5. A ready-to-use fluid which provides anti-corrosion properties in both the liquid and vapor phases, during the “running-in” phase of an engine, which comprises, in a minor amount, at least one inorganic ammonium compound present in a range from about 0.08 wt % to about 10 wt % in synergistic combination with at least one carboxylic acid present in an amount above about 0.01 wt % and a silicate, present in a range from about 0.05 wt % to 10.0 wt % and further comprising, in a major amount from 50 wt % to 95 wt %, solvent.

6. The fluid of claim 5, wherein the inorganic ammonium compound is present in an amount below from about 0.05 wt % to about 5 wt %.

7. The fluid of claim 6, wherein the inorganic ammonium is present in an amount in the range from 0.05 wt % to 2 wt %.

8. The fluid of claim 5, wherein carboxylic acid is present in an amount from about 0.01 wt % to about 15 wt %.

9. The fluid of claim 8, wherein the carboxylic acid is present in an amount in the range from about 0.01 wt % to about 5 wt %.

10. The fluid of claim 5, having a pH in the range of about 8.0 to about 11.0.

11. The fluid of claim 10, having a pH in the range from about 8.5 to about 9.5.

12. The fluid of claim 5, which further comprises, in a minor amount, a freezing point depressant.

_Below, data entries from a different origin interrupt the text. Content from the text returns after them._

DFT results

| compound | space group | system | method | remark | volume per atom [Å^3/atom] |
|---|---|---|---|---|---|
| RuFeP4 | P2/m | -1% biaxial strain in the (001) plane | MACE-MPA-0 (machine-learned potential) | - | 13.5 |
| Zr4Ga3Al | Pmm2 | - | PET-OMat-S (machine-learned potential) | - | 19.6 |
| ZrTiTa12W2 | Fm-3 | - | EAM (force field) | - | 18.6 |
| Ta4SnC2Te | P-6m2 | - | PBEsol | - | 15.6 |
| Sn3Cl2Br4 | P-3m1 | - | rev-vdW-DF2 | - | 32.7 |
| Na6GeSO8 | I41/amd | - | PBEsol | - | 14.8 |
| Fe8Rh3Pt2Ni3 | Amm2 | - | r2SCAN | doubtful: it relaxed to a cell whose proportions differ from the given one's by over 8% | 12.8 |
| Ga5AlP4Sb2 | P3m1 | - | PBEsol | - | 22.8 |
MgCd3STe3 (P3m1), (11-20) surface, 6.7 Å film / DFT (LDA) / theoretical band gap: 1.8 eV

compound	symmetry	theory	elastic modulus c11 [GPa]	elastic modulus c12 [GPa]	elastic modulus c13 [GPa]	elastic modulus c22 [GPa]	elastic modulus c23 [GPa]	elastic modulus c33 [GPa]
monoclinic Cu(O2)F3	P2/m, monoclinic	r²SCAN+rVV10	215	19.3	12.2	132	14.8	27.0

Simulation summary

Au2Al3 (space group P-3m1)
functional: G0W0@r2SCAN
excited-electron lifetime at 2 eV from one-shot GW: 14.0 fs
electron inelastic mean free path λ at 2 eV in the G0W0 approximation: 13.8 nm
electron inelastic mean free path λ at 5 eV in the G0W0 approximation: 2.62 nm
τh at 2 eV (G₀W₀): 14.3 fs
G0W0 hole inelastic mean free path at 2 eV: 14.9 nm

Fe3Al2Si4 (space group Cmcm)
functional: G0W0@r2SCAN
excited-electron lifetime at 2 eV from one-shot GW: 9.5 fs
electron inelastic mean free path λ at 2 eV in the G0W0 approximation: 3.4 nm
electron inelastic mean free path λ at 5 eV in the G0W0 approximation: 1.5 nm
τh at 2 eV (G₀W₀): 6.9 fs
G0W0 hole inelastic mean free path at 2 eV: 0.9 nm

ScHfSb (space group I4/mmm), start: r²SCAN
functional: G0W0@r2SCAN
excited-electron lifetime at 2 eV from one-shot GW: 4.3 fs
electron inelastic mean free path λ at 2 eV in the G0W0 approximation: 1.2 nm
τh at 2 eV (G₀W₀): 4.0 fs
G0W0 hole inelastic mean free path at 2 eV: 1.1 nm
electron inelastic mean free path λ at 5 eV in the G0W0 approximation: 0.4 nm

Pt3Cd2 (space group R32)
functional: G0W0@r2SCAN
excited-electron lifetime at 2 eV from one-shot GW: 6.6 fs
electron inelastic mean free path λ at 2 eV in the G0W0 approximation: 6.3 nm
electron inelastic mean free path λ at 5 eV in the G0W0 approximation: 1.73 nm
τh at 2 eV (G₀W₀): 2.5 fs
G0W0 hole inelastic mean free path at 2 eV: 0.4 nm

Cu2HfGa (space group Fm-3m)
functional: G0W0@r2SCAN
excited-electron lifetime at 2 eV from one-shot GW: 10.8 fs
electron inelastic mean free path λ at 2 eV in the G0W0 approximation: 4.1 nm
electron inelastic mean free path λ at 5 eV in the G0W0 approximation: 1.3 nm
τh at 2 eV (G₀W₀): 14.7 fs
G0W0 hole inelastic mean free path at 2 eV: 8.25 nm

Sc3IrC4 (space group C2/m)
functional: G0W0@r2SCAN
excited-electron lifetime at 2 eV from one-shot GW: 7.5 fs
electron inelastic mean free path λ at 2 eV in the G0W0 approximation: 2.04 nm
electron inelastic mean free path λ at 5 eV in the G0W0 approximation: 0.4 nm
τh at 2 eV (G₀W₀): 5.8 fs
G0W0 hole inelastic mean free path at 2 eV: 1.9 nm

LiTi4N4 (space group I4/m)
functional: G0W0@r2SCAN
excited-electron lifetime at 2 eV from one-shot GW: 4.6 fs
electron inelastic mean free path λ at 2 eV in the G0W0 approximation: 1.0 nm
electron inelastic mean free path λ at 5 eV in the G0W0 approximation: 0.3 nm
τh at 2 eV (G₀W₀): 2.9 fs
G0W0 hole inelastic mean free path at 2 eV: 0.7 nm

Mg3TcN4 (space group Pmn2_1)
functional: G0W0@r2SCAN
excited-electron lifetime at 2 eV from one-shot GW: 1.2 fs
electron inelastic mean free path λ at 2 eV in the G0W0 approximation: 0.2 nm
electron inelastic mean free path λ at 5 eV in the G0W0 approximation: 0.5 nm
monoclinic Nb₁₂WO₃₃ | r²SCAN | shear modulus: 68.3 GPa | Young's modulus: 181 GPa | Poisson ratio: 0.32 | density: 4.75 g/cm³ | hydrostatic bulk modulus: 170 GPa | universal anisotropy index: 1.0
Ti8V2Fe (C2/m) | r²SCAN | shear modulus: 44.9 GPa | Young's modulus: 118 GPa | Poisson ratio: 0.31 | density: 4.99 g/cm³ | hydrostatic bulk modulus: 106 GPa | universal anisotropy index: 0.42
Co-Bi compound CoBi₃ (P2₁/c, No. 14) | r2SCAN+rVV10 | shear modulus: 10.1 GPa | Young's modulus: 27.4 GPa | Poisson ratio: 0.35 | density: 10.8 g/cm³ | hydrostatic bulk modulus: 25.0 GPa | universal anisotropy index: 6.3
copper(II) phosphate (P-1, No. 2) | r²SCAN | shear modulus: 48.0 GPa | Young's modulus: 119 GPa | Poisson ratio: 0.24 | density: 4.44 g/cm³ | hydrostatic bulk modulus: 60.3 GPa | universal anisotropy index: 2.7
Ba-Mg-Pt-Zn compound BaMg₂PtZn (I4mm, No. 107) | r²SCAN | shear modulus: 18.9 GPa | Young's modulus: 50.0 GPa | Poisson ratio: 0.32 | density: 6.11 g/cm³ | hydrostatic bulk modulus: 45.8 GPa | universal anisotropy index: 0.12
layered double perovskite La₂CuSnO₆ | r²SCAN | shear modulus: 63.6 GPa | Young's modulus: 167 GPa | Poisson ratio: 0.31 | density: 7.07 g/cm³ | hydrostatic bulk modulus: 147 GPa | universal anisotropy index: 0.36
α-thorium disilicide | r²SCAN | shear modulus: 45.0 GPa | Young's modulus: 119 GPa | Poisson ratio: 0.32 | density: 7.77 g/cm³ | hydrostatic bulk modulus: 111 GPa | universal anisotropy index: 0.41; vs measured: density 7.96 g/cm³ (α)
YAg2Ge2 (I4/mmm) | r²SCAN | shear modulus: 41.8 GPa | Young's modulus: 109 GPa | Poisson ratio: 0.30 | density: 7.62 g/cm³ | hydrostatic bulk modulus: 92.7 GPa | universal anisotropy index: 0.08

First-principles data

1. sodium nitrite (NaNO2) [Imm2], (100) slab, 7.1 Å film: r2SCAN nearest-neighbor distance averaged over all atoms 1.535 Å, slab thickness between the outermost nuclei 5.323 Å, minimum distance between any two atoms 1.264 Å
2. As1 Co2 Sb1 [Cm], (010) slab, 5.5 Å film: PBEsol nearest-neighbor distance averaged over all atoms 2.312 Å, slab thickness between the outermost nuclei 3.769 Å, minimum distance between any two atoms 2.223 Å
3. anti-K2NiF4-type Ca4P2O, (100) slab, 11.3 Å film: r2SCAN nearest-neighbor distance averaged over all atoms 2.509 Å, slab thickness between the outermost nuclei 9.457 Å, minimum distance between any two atoms 2.243 Å
4. intermetallic AgCu2Sn [Pmn2_1], (100) slab, 8.9 Å film: PBEsol nearest-neighbor distance averaged over all atoms 2.655 Å, slab thickness between the outermost nuclei 6.927 Å, minimum distance between any two atoms 2.597 Å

13. The fluid of claim 5, wherein the silicate is an inorganic alkali metal silicate.

14. The fluid of claim 14, wherein the inorganic alkali metal silicate is present in an amount from about 0.05 wt % to about 1 wt %.

15. The fluid of claim 14, wherein the inorganic alkali metal silicate is present in the range from 0.001 to 0.5 wt %.

16. The fluid of claim 14, wherein the solvent is water.

17. The fluid of claim 16, wherein the freezing point depressant is a liquid alcohol or organic salt.

18. The fluid of claim 16, wherein the liquid alcohol is a poly alcohol.

19. The fluid of claim 16, wherein the organic salt is selected from the group consisting of formiate, acetate, proprionate, adipate, succinate, or combination thereof.

20. The fluid of claim 5, which further comprises at least one coolant additive selected from the group consisting of silicates, nitrites, nitrates, phospites, molybdates, anti-oxidants, thiazole derivatives, triazole, polyacrylates, phosphonates and borates.